**SELECTED EXTRACT:**
------------------------------------

Awesome
gfs-downloader
NCEP GFS 0.25 Degree Global Forecast Grids Historical Archive: https://rda.ucar.edu/datasets/ds084.1/
Register and make an account here: https://rda.ucar.edu/login/
Create a .env file with this in (make sure to name the file .env and leave it in the root directory):
To create a .env file do:
nano .env
Then add your credentials to the file
UCAR_EMAIL = "INSERT_EMAIL"
UCAR_PASS = "INESERT_PASSWORD"
Setting up the environment
pip install -r requirements.txt
Instal the ecCodes package
conda install -c conda-forge python-eccodes
Add others (dask, etc...)
Download Operation
To see download script inputs: poetry run Island_nwp_ext_latlon.py --help
Example [DEMO] (if using poetry):
poetry run python Island_nwp_ext_latlon.py Start_Date End_Date Output_Path LATMIN LATMAX LONGMIN LONGMAX
or (for normal venv)
python Island_nwp_ext_latlon.py Start_Date End_Date Output_Path LATMIN LATMAX LONGMIN LONGMAX
Date format YYYY-MM-DD
To keep operation running in the background use nohup (a nohup.out file will be created to keep a log):
nohup python Island_nwp_ext_latlon.py Start_Date End_Date Output_Path LATMIN LATMAX LONGMIN LONGMAX &
Set the location of the output log, this example will create the nwp_run_v1.log at the location where the command was executed:
nohup python Island_nwp_ext_latlon.py Start_Date End_Date Output_Path LATMIN LATMAX LONGMIN LONGMAX >> nwp_run_v1.log 2>&1 &
Watch the log in the CLI live:
tail -f nwp_run_v1.log
Look at all the full logs with:
nano nwp_run_v1.log
Monitor scripts executing and uptime (This is also where you can find the PID in case the need to Kill a script) [Kill PID]:
ps aux | grep Island_nwp_ext_latlon.py
Multitasks using parallel:
First instal parallel:
conda install parallel
Generating dates:
Use the script date_generator.py
to generated a "date_chunks" variable.

------------------------------------

**DESCRIPTION OF THE TASK:**
Answer these from the gfs-downloader text:
(a) In which directory should the .env file be left?
(b) What date format does the download script use?
(c) Which script is used for generating dates?

------------------------------------

Simulation summary

wurtzite boron nitride, (0001) biaxial strain, ε = -1.2% by PBE → strain normal to the (0001) plane 0.140 %
KLaSn<sub>2</sub>Te<sub>6</sub> (P4/mmm) by r²SCAN (remark: doubtful) → density of states within about 0.2 eV of the Fermi level 0.382 states/eV per atom
Ge<sub>2</sub>Si<sub>2</sub>VW (P4/mmm), (001) biaxial strain, ε = +1% by PBEsol → density of states within about 0.2 eV of the Fermi level 0.352 states/eV per atom, energy relative to the unstrained cell 3.146 meV/atom, mean in-plane stress, positive in tension 3.960 GPa
In6Se5S, sheet by PBE (remark: doubtful) → electron affinity 4.53 eV
ordered Ga<sub>1.5</sub>Al<sub>0.5</sub>NAs (Cmm2), (001) biaxial strain, ε = -1% by MACE-MPA-0 (machine-learned potential) (remark: doubtful: it relaxed to a cell whose proportions differ from the given one's by over 8%) → volume 16.4 Å³ per atom
In2SeS, sheet, +0.5% biaxial strain in its plane by optB88-vdW (remark: doubtful) → ionization potential 6.18 eV
AsB<sub>3</sub>GaN<sub>3</sub> (Pmm2) by MS2 (remark: doubtful: it includes the strain energy of another functional's geometry) → energy of formation -0.19 eV per atom
Ba<sub>3</sub>O<sub>9</sub>SnTi<sub>2</sub> (Cmmm), (001) biaxial strain, ε = -3% by MACE-MPA-0 (machine-learned potential) → energy relative to the unstrained cell 25.24 meV/atom, mean in-plane stress, positive in tension -10.67 GPa
Al<sub>6</sub>NiRu (P-6m2) by PET-OMat-S (machine-learned potential) → shear modulus (Hill average) 45.44 GPa, Young's modulus (Hill average) 121.6 GPa, elastic constant C11 200.2 GPa, elastic constant C12 142.3 GPa, elastic constant C13 49.18 GPa, elastic constant C33 246.9 GPa
PbSn (R-3m) by LDA → volume 27.3 Å³ per atom
2H-tungsten disulfide (P6<sub>3</sub>/mmc), external pressure of 0.5 GPa by rev-vdW-DF2 → lattice constant a 3.166 Å, lattice constant c 12.29 Å, density 7.717 g/cm³, mean distance to the nearest neighbour 2.415 Å [measured: WS2 (C7, P63/mmc) at ambient pressure: a = 3.16, c = 12.3 Å; WS2 (P63/mmc) at ambient pressure: density = 7.6 g/cm³]
CuNiRu (P3m1) by SevenNet-0 (machine-learned potential) → lowest optical phonon at the zone centre (negative if imaginary) 99.43 cm⁻¹
zinc-blende BeSe (F-43m), -1.2% uniaxial strain along [111] by GFN1-xTB (tight binding) → energy relative to the unstrained cell 1.532 meV/atom, uniaxial stress, positive in tension -2.425 GPa
Si<sub>4</sub>TaTiZr<sub>2</sub> (Pmm2), uniaxial [010] strain of +2.4%, laterally clamped by PET-OMAD-S (machine-learned potential) → energy relative to the unstrained cell 7.103 meV/atom, uniaxial stress, positive in tension 5.799 GPa
cubic rubidium hexafluorosilicate, -0.5% [001] uniaxial strain by PBEsol → energy relative to the unstrained cell 0.184 meV/atom, uniaxial stress, positive in tension -0.103 GPa
HfO<sub>2</sub>W (P-6) by r2SCAN+rVV10 (remark: doubtful: it includes the strain energy of another functional's geometry) → energy of formation -1.65 eV per atom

Crystal, Space group, Case, Method, Result, experimental value
NaSn₂As₂, R3̄m, +1.2% uniaxial strain along [1-100], PBEsol, c lattice constant 27.44 Å; density 5.346 g/cc; mean nearest-neighbour (NN) spacing 2.761 Å; shortest center-to-vertex distance in the Na coordination polyhedron 3.072 Å; first-shell Na bond distance (max.) 3.087 Å; average lateral strain -0.368 %, "unstrained NaSn2As2 (trigonal layered, SnAs bilayers, R-3m): a = 4.004, c = 27.594 Å (hexagonal setting, powder XRD)"
Sr₂HfRuO₆, P4/mmm, -2.4% biaxial strain in the (100) plane, PBE, c lattice constant 3.959 Å; density 7.082 g/cc; mean nearest-neighbour (NN) spacing 2.147 Å; shortest center-to-vertex distance in the Sr coordination polyhedron 2.792 Å; first-shell Sr bond distance (max.) 2.920 Å; ε_⊥ (normal to the (100) plane) 2.070 %, -
stishovite (SiO₂), P4₂/mnm, -3% uniaxial strain along [100], PBEsol, c lattice constant 2.695 Å; density 4.287 g/cc; mean nearest-neighbour (NN) spacing 1.769 Å; shortest center-to-vertex distance in the O coordination polyhedron 1.769 Å; first-shell O bond distance (max.) 1.796 Å; average lateral strain 0.832 %, "unstrained SiO2 (stishovite, P42/mnm): a = 4.18, c = 2.66 Å (298 K), density = 4.3 g/cm³"
Mn4AuZn3, P4/mmm, -1% uniaxial strain along [100], PBE, c lattice constant 12.21 Å; density 8.764 g/cc; mean nearest-neighbour (NN) spacing 2.645 Å; shortest center-to-vertex distance in the Mn coordination polyhedron 2.617 Å; first-shell Mn bond distance (max.) 3.373 Å; average lateral strain 0.475 %, -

Calculated properties

DFT (r2SCAN) gives a neutral N vacancy (site 6 of 6) in trigonal HfZr<sub>4</sub>TiN<sub>6</sub> (space group P3m1) (36-site supercell, all Δμ = 0 relative to the elemental phases) (remark: doubtful) an E<sub>form</sub> of 3.6 eV.
WC predicts that a neutral Li interstitial defect in triclinic V<sub>5</sub>O<sub>12</sub> (space group P1) (34-atom supercell, O-rich conditions) (remark: doubtful: it includes the strain energy of another functional's geometry) has an E<sub>form</sub> of -3.3 eV.
DFT (PBEsol) gives neutral Al on the Ga site (site 2 of 3) in monoclinic Ga<sub>3</sub>AlP<sub>2</sub>As<sub>2</sub> (space group Pm) (32-site supercell, all Δμ = 0 relative to the elemental phases) an E<sub>form</sub> of -0.3 eV.
TPSS predicts that a neutral Al-on-Nb antisite in YNb2Al4 (space group I4/mmm) (28-atom cell, from the pure elements) (remark: doubtful: it includes the strain energy of another functional's geometry) has an E<sub>form</sub> of 0.5 eV.
DFT (PBEsol) predicts that a neutral Nb vacancy in tetragonal NbRhAu (space group I4mm) (27-site supercell, all Δμ = 0 relative to the elemental phases) has an E<sub>form</sub> of 2.5 eV.
r2SCAN+D3(BJ)-ATM gives a neutral Al vacancy in Ca3Mg2Al (space group Cmmm) (36-atom cell, from the pure elements) (remark: doubtful) an E<sub>form</sub> of 0.8 eV.
DFT (r2SCAN) predicts that a neutral native Te interstitial in trigonal La<sub>3</sub>Bi<sub>2</sub>Te (space group P-3m1) (24-site supercell, all Δμ = 0 relative to the elemental phases) has an E<sub>form</sub> of 1.7 eV.
rVV10 predicts that a neutral S vacancy (next to 1 Mo and 2 Nb) in orthorhombic Nb<sub>2</sub>MoVS<sub>8</sub> (space group Pmm2) (24-site supercell, all Δμ = 0 relative to the elemental phases) has an E<sub>form</sub> of 2.9 eV.
BEEF-vdW predicts that a neutral Mo vacancy (next to 5 S and 1 Se) in monoclinic Mo<sub>2</sub>Re<sub>2</sub>S<sub>7</sub>Se (space group Pm) (24-site supercell, all Δμ = 0 relative to the elemental phases) (remark: doubtful: it includes the strain energy of another functional's geometry) has an E<sub>form</sub> of 3.9 eV.
DFT (r2SCAN) gives a neutral Pd vacancy (site 1 of 4) in Mg2TaPd9 (space group P4/mmm) (24-atom cell, from the pure elements) an E<sub>form</sub> of 1.9 eV.
SevenNet-0 (machine-learned potential) gives a neutral Mg vacancy (8-fold site) in tetragonal Mg<sub>3</sub>VRh<sub>4</sub> (space group P4/mmm) (32-site supercell, all Δμ = 0 relative to the elemental phases) an E<sub>form</sub> of 3.6 eV.
DFT (PBEsol) predicts that a neutral Zn vacancy in tetragonal Pd<sub>8</sub>Zn<sub>2</sub>P (space group P4/mmm) (44-site supercell, all Δμ = 0 relative to the elemental phases) has an E<sub>form</sub> of 2.9 eV.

Calculated properties

With r2SCAN meta-GGA, we obtain for hexagonal CClMgSc in #186 a phonon frequency ω of the strongest Raman-active mode with ω > 50 cm⁻¹ of 410 cm⁻¹, a differential Raman cross-section per unit volume of the most intense peak above 50 cm⁻¹ of 776.8 10⁻⁹ per cm and steradian, a combined scattering efficiency of all Raman peaks above 50 cm⁻¹ (longitudinal optical phonons omitted) of 1815.9 10⁻⁹ per cm and steradian, a fraction of the total integrated Raman intensity in the strongest peak of 43 % and a highest zone-centre vibrational wavenumber excluding the longitudinal-optical (LO) shift of 596 cm⁻¹.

| Crystal | Symmetry | Functional | Result |
|---|---|---|---|
| FeRbSiO4 | Cm | GGA-PBE | volume 17.9 Å³/atom |
| L21 InPd2Y | - | r2SCAN meta-GGA | net magnetic moment 0.00 μB/atom |
| Nb2Cd2O7 | Fd-3m | a Pourbaix diagram (r2SCAN, with tabulated energies of ions and oxides) | largest share of its atoms other than O and H that dissolve or leave as gas from pH 5 to 9 and from 0.6 to 1 V 25 %; volume of the solids with oxygen that it turns into where it is least stable from pH 5 to 9 and from 0.6 to 1 V, over its own 0.8; largest driving force to decompose in water from pH 5 to 9 and from 0.6 to 1 V 0.07 eV per atom; log10 of its highest solubility in mol/kg from pH 5 to 9 and from 0.6 to 1 V 0.00 |
| CsBi3F10 | Fm-3m | HSE06 hybrid DFT | formation energy -2.54 eV/atom |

------------------------------------

**SOLUTION FOR THIS EXERCISE:**
(a) The root directory
(b) YYYY-MM-DD
(c) date_generator.py